Lau: The innovation also gets to move forward when all of the pollution of the cons of the technology and the participants who really pollute that space are removed. That is hopefully the role of legislation and policy. But of course that only exists if you can understand the technology that only exists if you are clear enough about the innovation that you can be so specific to excise those participants.
Last question for the panel. If there was one hard line legislation out there and/or attitude out there that must go away in order for this innovation to move forward with the greatest degree of independence, what would that be? I’ll start with you, Rashan.
Colbert: We need to make sure that we’re making protocols permissionless and that builders can build. There are secondary things that we can do to keep people safe on top of that. But if we’re infringing upon speech and the ability for people to innovate, then we’re going nowhere fast.
Jachym: We’re a marketplace. Our success or failure is pegged to the success or failure of the innovators that bring their projects to our marketplace. The one thing that needs to go away is paralysis in terms of getting something done that will provide clarity for centralized exchanges. The EU has finalized their rules and are moving on to the regulatory phase and we are business planning as a business. We want to get to a point where we can do that in the U.S. with clear legislation.
Kraninger: Certainty is definitely at the top of desire. But I would note the other side of that. Let’s make sure as we look at market structure [so] we don’t re-embed intermediaries as a required part of the ecosystem because we will completely miss out on the opportunity of decentralization.

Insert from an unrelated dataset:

Measurements on MnPS3 (C2/m) find a band gap of 3.0 eV. At the rVV10 level, MnPS3 (C2/m) shows a calculated energy gap of 1.03 eV.

In the lab, Zn3P2 (P42/nmc) shows a band gap of 1.5 eV. According to HSE06 with spin-orbit coupling, alpha-Zn3P2 (P42/nmc) (r²SCAN-relaxed geometry) has a calculated energy gap of 1.19 eV.

At the HSE06+D3 level, CuH (P63mc) shows a calculated energy gap of 1.55 eV.

In experiments on PbVO3Cl (Pnma), the band gap is 2.25 eV (powder, diffuse reflectance). According to DFT-HSE06, PbVO3Cl (Pnma) (using the r2SCAN-rVV10 relaxed structure) has a calculated energy gap of 3.17 eV.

Voorhees: Let’s remove this notion that the government should know everything about everyone. That’s a fundamental principle. Let’s maintain fidelity at least to the Fourth Amendment to the U.S. Constitution, and permit free, sovereign individuals to have privacy in their own lives. Unless we want this to be China or Russia, let’s permit privacy among people. That requires a substantial mentality change on the part of regulators.
Lau: And that requires listening and acknowledgment of other people’s perspectives. And I applaud all of you for listening and doing exactly that. Thank you to our panelists today.